### Task to complete
List every keyword given for the article below on surface roughness and tribology of an Al-Si alloy.

BEGIN Document excerpt

Journal of Surface Engineered Materials and Advanced Technology
 Vol.2 No.3(2012), Article ID:21326,7 pages DOI:10.4236/jsemat.2012.23027

Evaluate the Effects of Various Surface Roughness on the Tribological Characteristics under Dry and Lubricated Conditions for Al-Si Alloy

Riyadh A. Al-Samarai1*, Haftirman1, Khairel Rafezi Ahmad2, Y. Al-Douri3

1School of Mechatronic Engineering, University Malaysia Perlis, Ulu Pau, Malaysia; 2School of Materials Engineering, University Malaysia Perlis, Arau, Malaysia; 3Institute of Nano Electronic Engineering, University Malaysia Perlis, Kangar, Malaysia.

Email: *Al_badri70@yahoo.com

Received April 1st, 2012; revised May 3rd, 2012; accepted May 25th, 2012

Keywords: Aluminum-Silicon Alloy; Boundary Lubrication; Casting; Surface Roughness; Adhesive Wear

ABSTRACT

The effect of surface roughness average of hypereutectic aluminum silicon alloys (with 16 wt% Si) on the friction and wear was investigated. Various surface roughness average (Ra) of different degrees was verified as well as three different loads 10, 20 and 30 N, speeds 200, 300 and 400 rpm and relative humidity 77%. Different surface preparation techniques are resulted in different Ra values from (6, 8 and 12) ± 0.05 μm. The contacts were dried sliding and lubricated regime at 2.5 centimeters per second. Surfaces were analyzed with scanning electron microscopy and X-ray dispersive analyses. It was noted that the weighted and volumetric wear rate decreases as degree of roughness decreases, as well as coefficient of friction is considered as a function of the stability state. Wear rate is decreased and the transition stress from high to low wear is increased with increasing surface roughness average. There was a correlation between friction coefficient and hardness.

END Document excerpt
BEGIN Dataset section

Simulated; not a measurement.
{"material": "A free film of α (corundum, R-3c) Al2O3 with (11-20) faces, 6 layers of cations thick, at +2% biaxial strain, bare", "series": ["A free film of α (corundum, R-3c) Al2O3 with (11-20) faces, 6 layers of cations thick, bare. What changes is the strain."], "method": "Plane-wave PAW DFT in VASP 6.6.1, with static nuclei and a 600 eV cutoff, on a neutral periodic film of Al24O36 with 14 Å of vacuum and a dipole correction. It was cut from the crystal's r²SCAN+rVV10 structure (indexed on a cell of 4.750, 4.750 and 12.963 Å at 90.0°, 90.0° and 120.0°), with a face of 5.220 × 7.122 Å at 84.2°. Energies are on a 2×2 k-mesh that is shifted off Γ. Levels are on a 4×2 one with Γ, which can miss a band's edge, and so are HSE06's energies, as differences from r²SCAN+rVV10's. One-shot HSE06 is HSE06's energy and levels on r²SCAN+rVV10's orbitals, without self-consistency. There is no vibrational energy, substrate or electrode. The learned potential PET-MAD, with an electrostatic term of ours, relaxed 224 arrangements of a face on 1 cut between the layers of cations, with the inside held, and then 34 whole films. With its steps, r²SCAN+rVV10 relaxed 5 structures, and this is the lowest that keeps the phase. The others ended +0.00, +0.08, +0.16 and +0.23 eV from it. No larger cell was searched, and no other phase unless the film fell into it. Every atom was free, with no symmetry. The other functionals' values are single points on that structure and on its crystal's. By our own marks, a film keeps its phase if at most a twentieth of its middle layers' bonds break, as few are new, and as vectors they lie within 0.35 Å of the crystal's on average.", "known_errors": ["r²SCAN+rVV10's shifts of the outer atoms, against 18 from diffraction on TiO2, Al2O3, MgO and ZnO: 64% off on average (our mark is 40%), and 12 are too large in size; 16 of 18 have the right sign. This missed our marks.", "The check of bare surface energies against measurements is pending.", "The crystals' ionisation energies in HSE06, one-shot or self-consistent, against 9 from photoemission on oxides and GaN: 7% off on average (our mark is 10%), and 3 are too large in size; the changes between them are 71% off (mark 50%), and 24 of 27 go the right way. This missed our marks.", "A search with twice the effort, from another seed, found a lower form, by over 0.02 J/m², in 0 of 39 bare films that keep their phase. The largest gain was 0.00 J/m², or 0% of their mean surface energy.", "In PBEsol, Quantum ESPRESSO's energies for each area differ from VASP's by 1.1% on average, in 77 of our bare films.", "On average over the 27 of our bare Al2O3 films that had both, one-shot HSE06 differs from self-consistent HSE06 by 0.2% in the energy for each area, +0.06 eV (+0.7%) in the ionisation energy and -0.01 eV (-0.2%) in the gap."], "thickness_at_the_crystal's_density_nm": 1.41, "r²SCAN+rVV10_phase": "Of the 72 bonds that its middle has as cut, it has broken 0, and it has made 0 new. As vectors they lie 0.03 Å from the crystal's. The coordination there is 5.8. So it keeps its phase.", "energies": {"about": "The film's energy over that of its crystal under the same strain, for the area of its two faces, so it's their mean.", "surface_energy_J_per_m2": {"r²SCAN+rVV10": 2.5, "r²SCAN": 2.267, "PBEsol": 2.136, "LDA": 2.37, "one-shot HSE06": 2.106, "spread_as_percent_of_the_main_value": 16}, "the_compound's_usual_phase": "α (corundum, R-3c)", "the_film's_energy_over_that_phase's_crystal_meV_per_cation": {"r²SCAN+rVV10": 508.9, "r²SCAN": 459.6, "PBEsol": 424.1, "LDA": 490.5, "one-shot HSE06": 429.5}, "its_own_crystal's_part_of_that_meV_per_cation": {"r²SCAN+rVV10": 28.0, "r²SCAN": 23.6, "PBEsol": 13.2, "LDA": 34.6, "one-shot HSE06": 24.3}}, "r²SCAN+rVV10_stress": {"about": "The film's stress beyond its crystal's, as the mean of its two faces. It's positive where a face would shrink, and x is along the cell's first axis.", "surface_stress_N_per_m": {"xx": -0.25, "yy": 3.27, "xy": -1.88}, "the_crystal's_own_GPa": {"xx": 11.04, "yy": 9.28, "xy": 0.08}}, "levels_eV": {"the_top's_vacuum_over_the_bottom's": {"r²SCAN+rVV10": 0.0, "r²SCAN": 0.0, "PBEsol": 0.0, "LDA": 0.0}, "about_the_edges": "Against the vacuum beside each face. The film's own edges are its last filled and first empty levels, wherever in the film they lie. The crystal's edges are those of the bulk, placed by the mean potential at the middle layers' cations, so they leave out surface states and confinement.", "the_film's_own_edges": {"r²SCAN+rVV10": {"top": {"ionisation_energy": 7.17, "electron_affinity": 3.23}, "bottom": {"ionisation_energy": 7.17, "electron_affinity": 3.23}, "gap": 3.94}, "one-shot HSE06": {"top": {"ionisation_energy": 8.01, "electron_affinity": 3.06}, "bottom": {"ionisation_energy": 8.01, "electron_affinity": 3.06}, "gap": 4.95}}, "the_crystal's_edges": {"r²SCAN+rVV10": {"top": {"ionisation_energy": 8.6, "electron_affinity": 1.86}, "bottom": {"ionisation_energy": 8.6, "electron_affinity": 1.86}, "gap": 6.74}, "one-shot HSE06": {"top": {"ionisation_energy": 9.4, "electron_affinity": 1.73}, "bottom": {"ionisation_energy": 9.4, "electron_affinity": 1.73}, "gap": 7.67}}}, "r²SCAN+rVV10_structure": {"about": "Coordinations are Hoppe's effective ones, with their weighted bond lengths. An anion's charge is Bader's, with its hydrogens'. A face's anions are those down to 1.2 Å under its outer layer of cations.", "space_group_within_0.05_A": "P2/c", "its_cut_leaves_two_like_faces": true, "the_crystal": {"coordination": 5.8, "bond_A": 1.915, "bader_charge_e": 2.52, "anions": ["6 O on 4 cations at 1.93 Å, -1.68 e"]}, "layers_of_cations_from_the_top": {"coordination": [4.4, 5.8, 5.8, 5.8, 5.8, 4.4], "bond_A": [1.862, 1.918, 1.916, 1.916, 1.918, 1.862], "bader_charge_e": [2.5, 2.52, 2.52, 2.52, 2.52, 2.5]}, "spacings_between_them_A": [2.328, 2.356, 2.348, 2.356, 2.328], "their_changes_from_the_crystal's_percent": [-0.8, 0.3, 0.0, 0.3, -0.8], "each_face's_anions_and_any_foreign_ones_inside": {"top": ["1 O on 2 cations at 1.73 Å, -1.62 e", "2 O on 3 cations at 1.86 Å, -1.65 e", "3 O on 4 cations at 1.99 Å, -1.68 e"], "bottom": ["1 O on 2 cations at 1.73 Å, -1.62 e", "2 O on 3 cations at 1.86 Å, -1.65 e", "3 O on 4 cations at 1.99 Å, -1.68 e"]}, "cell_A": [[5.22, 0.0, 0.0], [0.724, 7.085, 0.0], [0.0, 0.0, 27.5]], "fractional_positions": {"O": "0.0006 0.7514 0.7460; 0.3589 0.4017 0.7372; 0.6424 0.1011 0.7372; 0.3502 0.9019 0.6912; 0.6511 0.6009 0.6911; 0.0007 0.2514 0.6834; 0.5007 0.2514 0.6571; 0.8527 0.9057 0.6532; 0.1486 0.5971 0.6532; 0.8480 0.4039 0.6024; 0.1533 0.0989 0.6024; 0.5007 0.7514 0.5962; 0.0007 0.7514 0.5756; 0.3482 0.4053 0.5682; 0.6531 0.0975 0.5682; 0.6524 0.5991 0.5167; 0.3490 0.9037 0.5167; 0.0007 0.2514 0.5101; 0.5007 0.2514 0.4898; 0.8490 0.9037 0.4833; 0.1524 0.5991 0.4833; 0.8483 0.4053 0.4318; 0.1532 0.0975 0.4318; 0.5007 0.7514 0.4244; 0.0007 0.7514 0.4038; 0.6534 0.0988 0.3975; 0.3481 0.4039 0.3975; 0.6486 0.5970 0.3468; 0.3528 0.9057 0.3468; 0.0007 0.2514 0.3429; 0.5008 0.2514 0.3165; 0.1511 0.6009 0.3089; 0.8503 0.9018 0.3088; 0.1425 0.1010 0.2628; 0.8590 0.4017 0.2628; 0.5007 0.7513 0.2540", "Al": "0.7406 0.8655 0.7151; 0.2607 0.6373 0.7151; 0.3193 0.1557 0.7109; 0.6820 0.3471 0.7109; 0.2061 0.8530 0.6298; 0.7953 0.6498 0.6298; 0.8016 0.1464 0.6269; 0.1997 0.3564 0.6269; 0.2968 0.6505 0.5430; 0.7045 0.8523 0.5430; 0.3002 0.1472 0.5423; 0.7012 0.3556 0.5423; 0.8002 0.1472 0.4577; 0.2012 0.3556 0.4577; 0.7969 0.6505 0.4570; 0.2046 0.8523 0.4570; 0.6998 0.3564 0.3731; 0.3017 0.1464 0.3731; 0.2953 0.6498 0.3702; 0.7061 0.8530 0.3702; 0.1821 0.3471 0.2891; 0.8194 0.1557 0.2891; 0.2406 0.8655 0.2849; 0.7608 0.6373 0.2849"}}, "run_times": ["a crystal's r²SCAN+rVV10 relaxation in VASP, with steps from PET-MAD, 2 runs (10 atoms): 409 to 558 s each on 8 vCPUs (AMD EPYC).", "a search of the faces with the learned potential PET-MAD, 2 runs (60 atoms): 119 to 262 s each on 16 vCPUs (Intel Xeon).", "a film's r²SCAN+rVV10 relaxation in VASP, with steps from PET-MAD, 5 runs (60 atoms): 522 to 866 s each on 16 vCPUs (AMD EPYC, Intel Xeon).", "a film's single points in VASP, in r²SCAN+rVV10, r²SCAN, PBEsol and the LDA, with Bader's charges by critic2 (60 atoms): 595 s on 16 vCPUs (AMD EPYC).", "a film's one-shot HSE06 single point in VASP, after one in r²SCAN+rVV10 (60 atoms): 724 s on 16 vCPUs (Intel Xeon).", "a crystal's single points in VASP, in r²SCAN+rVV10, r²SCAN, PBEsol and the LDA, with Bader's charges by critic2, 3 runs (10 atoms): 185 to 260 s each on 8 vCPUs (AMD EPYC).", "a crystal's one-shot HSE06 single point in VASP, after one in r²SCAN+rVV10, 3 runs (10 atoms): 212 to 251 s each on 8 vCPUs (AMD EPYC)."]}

END Dataset section

### Response
Aluminum-Silicon Alloy; Boundary Lubrication; Casting; Surface Roughness; Adhesive Wear